The Changing XML Landscape



The Changing XML Landscape

A number of XML technologies have emerged that are redefining how XML is generated, stored, and queried. All of these have a direct impact on application development both now and in the future.

Growing XML Content Generation

Do you remember four years ago, when you received only a hundred e-mails per day? Now you probably receive closer to four hundred. The same parallels can be drawn for XML. Although its origins were as a metadata markup language for documents, XML has now proliferated as the primary form of data interchange, as configuration and log files, in the design of loosely coupled service-based applications, and as the primary format for representing hierarchical data.

The release of Microsoft Office 2003 will significantly fuel the generation of more XML content because it is positioned as an application development platform to unleash the content of documents as XML, thereby allowing the information to be aggregated, searched, managed, and reused. This requires developers to be aware of XML when building applications that integrate with Microsoft Office.

XML Storage

In Chapter 8 we'll see how the new version of SQL Server (code-named "Yukon") now includes an XML data type that can be used to store XML documents. Now all those Microsoft Office 2003 XML documents have a place to be centrally stored, queried, and managed.

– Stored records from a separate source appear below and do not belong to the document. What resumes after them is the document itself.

Properties predicted by machine learning for real and hypothetical materials:

Calculations on triclinic Ca<sub>4</sub>O<sub>19</sub>P<sub>6</sub> (P-1, triclinic) with ML-HSE06, on the structure from r²SCANh yield a HSE06 electronic dielectric constant of 2.57.
With ML-hybrid DFT (HSE06), we obtain for Mg2In2SeS4 (P-3m1) an ε<sub>∞</sub> of 5.34.
With ML-hybrid DFT (HSE06), we obtain for triclinic Ba<sub>3</sub>Ge<sub>2</sub>O<sub>9</sub>Si (P1, triclinic) an ε<sub>∞</sub> of 2.89.
Calculations on Cu2GeO3 (P63/m) with ML-DFT (r2SCAN) yield an ε<sub>∞</sub> of 4.84.
With ML-DFT (r2SCAN), we obtain for Na4Dy3BiS8 (C2/m) an ε<sub>∞</sub> of 5.41.
Calculations on monoclinic AgLaSe<sub>2</sub> (P2<sub>1</sub>/c, monoclinic) with ML-DFT (r2SCAN) yield an ε<sub>∞</sub> of 8.7.
With ML-hybrid DFT (HSE06), we obtain for orthorhombic HoRbSe<sub>2</sub> (Pnna, orthorhombic) an ε<sub>∞</sub> of 4.85.
With ML-r²SCANh, we obtain for orthorhombic O<sub>4</sub>PrSiTeY (Pbcm, orthorhombic) an ε<sub>∞</sub> of 5.07.
Calculations on Zn2Fe2STe3 (P-4m2) with ML-hybrid DFT (HSE06) yield an ε<sub>∞</sub> of 7.56.
With ML-hybrid DFT (HSE06), we obtain for KCeSiS4 (P21) an ε<sub>∞</sub> of 4.09.
With ML-hybrid DFT (HSE06), we obtain for orthorhombic As<sub>3</sub>O<sub>50</sub>Si<sub>10</sub>V<sub>9</sub> (P2<sub>1</sub>2<sub>1</sub>2<sub>1</sub>, orthorhombic) an ε<sub>∞</sub> of 2.99.
With ML-r²SCAN and HSE06, we obtain for tetragonal Cu<sub>2</sub>O<sub>6</sub>SrY<sub>2</sub> (I4/mmm, tetragonal) an ε<sub>∞</sub> of 4.62.
Calculations on monoclinic CrO<sub>4</sub>Sb (C2/m, monoclinic) with ML-r²SCAN+U and HSE06 yield an ε<sub>∞</sub> of 4.13.
With ML-DFT (r2SCAN), we obtain for monoclinic MgO<sub>6</sub>Sr<sub>2</sub>U (P2<sub>1</sub>/c, monoclinic) an ε<sub>∞</sub> of 3.90.
Calculations on orthorhombic BiO<sub>5</sub>Sb (P2<sub>1</sub>2<sub>1</sub>2<sub>1</sub>, orthorhombic) with ML-r²SCAN and HSE06 yield an ε<sub>∞</sub> of 4.06.
With ML-DFT (r2SCAN), we obtain for rhombohedral Na<sub>3</sub>O<sub>6</sub>SbZn<sub>2</sub> (R3, rhombohedral) an ε<sub>∞</sub> of 3.30.
Calculations on orthorhombic HKNd<sub>2</sub>O<sub>3</sub> (Immm, orthorhombic) with ML-DFT (r2SCAN) yield an ε<sub>∞</sub> of 3.87.
Calculations on orthorhombic AgRaSeTe<sub>2</sub>Y (Cmcm, orthorhombic) with ML-hybrid DFT (HSE06) yield an ε<sub>∞</sub> of 7.15.
With ML-hybrid DFT (HSE06), we obtain for monoclinic Ho<sub>2</sub>O<sub>4</sub>Zn (C2/m, monoclinic) an ε<sub>∞</sub> of 3.62.
With ML-hybrid DFT (HSE06), we obtain for orthorhombic Be<sub>2</sub>H<sub>6</sub>Mg (Ibam, orthorhombic) an ε<sub>∞</sub> of 3.05.
Calculations on Cu2SO3 (P21/c) with ML-DFT (r2SCAN) yield an ε<sub>elec</sub> from r2SCAN of 4.78.
Calculations on monoclinic AgBaBr<sub>4</sub>Rb (P2<sub>1</sub>/m, monoclinic) with ML-hybrid DFT (HSE06) yield an ε<sub>∞</sub> of 3.17.
Calculations on tetragonal Mo<sub>2</sub>O<sub>7</sub>Sb<sub>2</sub> (I4<sub>1</sub>/a, tetragonal) with ML-r²SCAN+U and HSE06 yield an ε<sub>∞</sub> of 6.19.
Calculations on NiMoO4 (P2/c) with ML-DFT (r2SCAN) yield an ε<sub>∞</sub> of 6.29.
With ML-hybrid DFT (HSE06), we obtain for NASICON-type Hf<sub>2</sub>Na<sub>4</sub>O<sub>12</sub>Si<sub>3</sub> an ε<sub>∞</sub> of 2.75.
With ML-hybrid DFT (HSE06), we obtain for Na4BaTi2Si10B2O30 (P-1) an ε<sub>∞</sub> of 2.67.
Calculations on Mg14Cd2TeS15 (P42/n) with ML-DFT (r2SCAN) yield an ε<sub>elec</sub> from r2SCAN of 5.33.
With ML-r²SCAN+U and HSE06, we obtain for monoclinic FeO<sub>6</sub>SbSr<sub>2</sub> (C2/m, monoclinic) an ε<sub>∞</sub> of 4.23.
Calculations on orthorhombic Ba<sub>2</sub>Se<sub>4</sub>Si (Pnma, orthorhombic) with ML-r²SCAN and r²SCAN+rVV10 yield an ε<sub>∞</sub> of 5.39.
With ML-r²SCANh, we obtain for monoclinic Cu<sub>2</sub>Hg<sub>5</sub>Ni<sub>7</sub>S<sub>13</sub> (Cm, monoclinic) an ε<sub>∞</sub> of 11.8.
With ML-DFT (r2SCAN), we obtain for monoclinic MgO<sub>6</sub>Sr<sub>2</sub>W (P2<sub>1</sub>/c, monoclinic) an ε<sub>∞</sub> of 4.05.
Calculations on rhombohedral Au<sub>3</sub>CoS<sub>7</sub>Tl<sub>9</sub> (R-3c, rhombohedral) with ML-hybrid DFT (HSE06) yield an ε<sub>∞</sub> of 9.7.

The Need for Another XML Query Language

XML has query languages available today in the form of XPath 1.0 and XSLT 1.0, both of which are hugely popular, to the point that XPath has become the de facto middle-tier query language. Although positioned as an XML-to-XML transformation language, XSLT is capable of performing queries across XML data sources. However, despite the availability of these technologies, the W3C decided that it was necessary to introduce a new XML query language. Enter XQuery. The W3C XQuery language specification includes this justification for XQuery:

A query language that uses the structure of XML intelligently can express queries across all kinds of data, whether physically stored in XML or viewed as XML via middleware. This specification describes a query language called XQuery, which is designed to be broadly applicable across many types of XML data sources. . . .

XQuery is designed to meet the requirements identified by the W3C XML Query Working Group XML Query 1.0 Requirements and the use cases in XML Query Use Cases. It is designed to be a language in which queries are concise and easily understood. It is also flexible enough to query a broad spectrum of XML information sources, including both databases and documents.[1]

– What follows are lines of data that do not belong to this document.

ML-HSE06 gives the (42-3) surface of Ba2Be4GaSiP5 (space group C2/m) (from the bulk band edges) an E_vac − E_VBM of 3.8 eV.

ML-HSE06 predicts that a (010) slab of K₄Au₂BiAs (space group Amm2, No. 38) (from the bulk band edges) has an E_vac − E_VBM of 2.5 eV.

ML-r²SCAN predicts that the (011) surface of Nd4Cu6MnS10 (space group P-1) (from the bulk band edges) (remark: 4f levels left out) has an E_vac − E_VBM of 5.0 eV.

ML-HSE06 predicts that a (110) slab of B₂SbP (space group I4̄2d, No. 122) (from the bulk band edges) has an E_vac − E_VBM of 5.2 eV.

ML-r²SCAN gives a (110) slab of Na₂AgPS₄ (space group P2₁, No. 4) (from the bulk band edges) an E_vac − E_VBM of 4.9 eV.

ML-r²SCAN predicts that the (001) surface of Ca3Ni3Mo3O13 (space group P-1) (from the bulk band edges) has an E_vac − E_VBM of 4.0 eV.

ML-HSE06 gives the (10-1) surface of TiS2 (space group P21/c) (from the bulk band edges) an E_vac − E_VBM of 6.5 eV.

ML-HSE06 gives the (11-26) surface of Ca4CoO6 (space group R-3c) (from the bulk band edges) an E_vac − E_VBM of 5.0 eV.

ML-r²SCAN+rVV10 gives a (110) slab of CdBeTe₂ (space group Pmc2₁, No. 26) (from the bulk band edges) an E_vac − E_VBM of 5.3 eV.

ML-r²SCAN gives a (11̄0) slab of Ca₂AlGaN₂O₂ (space group P1, No. 1) (from the bulk band edges) an E_vac − E_VBM of 4.1 eV.

ML-HSE06 predicts that the (110) surface of Na2WCl6 (space group C2/m) (from the bulk band edges) has an E_vac − E_VBM of 6.6 eV.

ML-r²SCAN gives the (010) surface of Ga3AsS3 (space group Cm) (from the bulk band edges) an E_vac − E_VBM of 5.7 eV.

ML-r²SCAN gives a (101̄4) slab of Mg₃PN (space group R3̄c, No. 167) (from the bulk band edges) an E_vac − E_VBM of 3.9 eV.

ML-r²SCAN gives a (001) slab of Cs₂MoO₄ (space group Cmcm, No. 63) (from the bulk band edges) an E_vac − E_VBM of 6.4 eV.

ML-HSE06 predicts that a (110) slab of ordered Zn₀.₂Hg₀.₈S (space group I4̄m2, No. 119) (from the bulk band edges) has an E_vac − E_VBM of 6.2 eV.

ML-HSE06 predicts that a (112̄0) slab of La₆ReO₁₂ (space group R3̄, No. 148) (from the bulk band edges) has an E_vac − E_VBM of 2.9 eV.

ML-HSE06 predicts that the (20-1) surface of YTeSe (space group C2/m) (from the bulk band edges) has an E_vac − E_VBM of 5.6 eV.

ML-HSE06 predicts that a (110) slab of Cd₄B₆O₁₂Te (space group I4̄3m, No. 217) (from the bulk band edges) has an E_vac − E_VBM of 7.7 eV.

ML-HSE06 predicts that a (112̄6) slab of SrHfS₃ (space group R3c, No. 161) (from the bulk band edges) has an E_vac − E_VBM of 6.5 eV.

ML-HSE06 gives the (100) surface of TlIr(PO4)2 (space group C2/m) (from the bulk band edges) an E_vac − E_VBM of 7.9 eV.

ML-r²SCAN+rVV10 gives a (101̄1) slab of Dy₆H₈S₅ (space group R3̄m, No. 166) (from the bulk band edges) (remark: 4f levels left out) an E_vac − E_VBM of 5.2 eV.

ML-HSE06 gives a (111̄) slab of Li₂FeO₃ (space group C2/c, No. 15) (from the bulk band edges) an E_vac − E_VBM of 6.2 eV.

ML-HSE06 predicts that the (01-12) surface of Ba2Pd3O8 (space group R-3m) (from the bulk band edges) has an E_vac − E_VBM of 5.2 eV.

ML-r²SCAN+rVV10 predicts that the (20-21) surface of Y6MnSi2S14 (space group P3) (from the bulk band edges) has an E_vac − E_VBM of 5.4 eV.

ML-r²SCAN predicts that a (101̄1) slab of CaSn₂P₂O₈ (space group R3̄m, No. 166) (from the bulk band edges) has an E_vac − E_VBM of 6.0 eV.

ML-HSE06 gives a (21̄1̄2) slab of NaBaMoF₆ (space group P312, No. 149) (from the bulk band edges) an E_vac − E_VBM of 5.6 eV.

ML-r²SCAN gives a (010) slab of NiFe₂O₄ (space group Cm, No. 8) (from the bulk band edges) an E_vac − E_VBM of 5.7 eV.

ML-r²SCAN+rVV10 predicts that a (010) slab of ordered GeTe₀.₂₅S₀.₇₅ (space group Pmn2₁, No. 31) (from the bulk band edges) has an E_vac − E_VBM of 4.7 eV.

ML-HSE06 gives a (0001) slab of Ba₂ZnMoO₆ (space group R3̄m, No. 166) (from the bulk band edges) an E_vac − E_VBM of 5.4 eV.

ML-r²SCAN+rVV10 gives a (100) slab of NaAlBr₄ (space group C2/m, No. 12) (from the bulk band edges) an E_vac − E_VBM of 7.3 eV.

ML-HSE06 gives a (010) slab of Na₃HoCl₆ (space group P2₁/c, No. 14) (from the bulk band edges) (remark: 4f levels left out) an E_vac − E_VBM of 8.8 eV.

ML-HSE06 gives the (112) surface of CsSbClF3 (space group I-42m) (from the bulk band edges) an E_vac − E_VBM of 6.7 eV.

Essentially XQuery can be paraphrased in the following statement:

[1] From the W3C's "XQuery 1.0: An XML Query Language." Accessed in May 2003 at http://www.w3.org/TR/xquery/.

XQuery is to XML as the SQL language is to relational databases.

Chapter 8 details more on the XQuery language, but primarily it was designed to provide the following benefits to XML.

  • XQuery has a greater expressiveness than SQL in its ability to perform complex query operations such as joins, ordering, sorting, and so on.

  • It has a human-friendly syntax, as opposed to XSLT (which has XML syntax). Note that XQuery does include an XML syntax called XQueryX, but this is unlikely to be supported in Microsoft products because of the availability of XSLT.

  • It is strongly typed at both runtime and compile time; that is, through the use of W3C XML Schema types you can query for particular types of data in the data source.

  • It has a rich set of functions and operators based on the W3C XML Schema types.

From an application development perspective, XQuery provides distributed queries across numerous data sources that are exposed as XML. By taking advantage of the XML provider model mapped over data stores, XQuery is set to become a universal query language for data integration across disparate sources.

The landscape for XML is changing as rapidly now as when XML was first unleashed five years ago. More XML content is being produced at an increasingly rapid rate, relational DBMSs have evolved to store this content as a native type, and the emergence of XQuery provides a language to easily query, aggregate, and manipulate this data.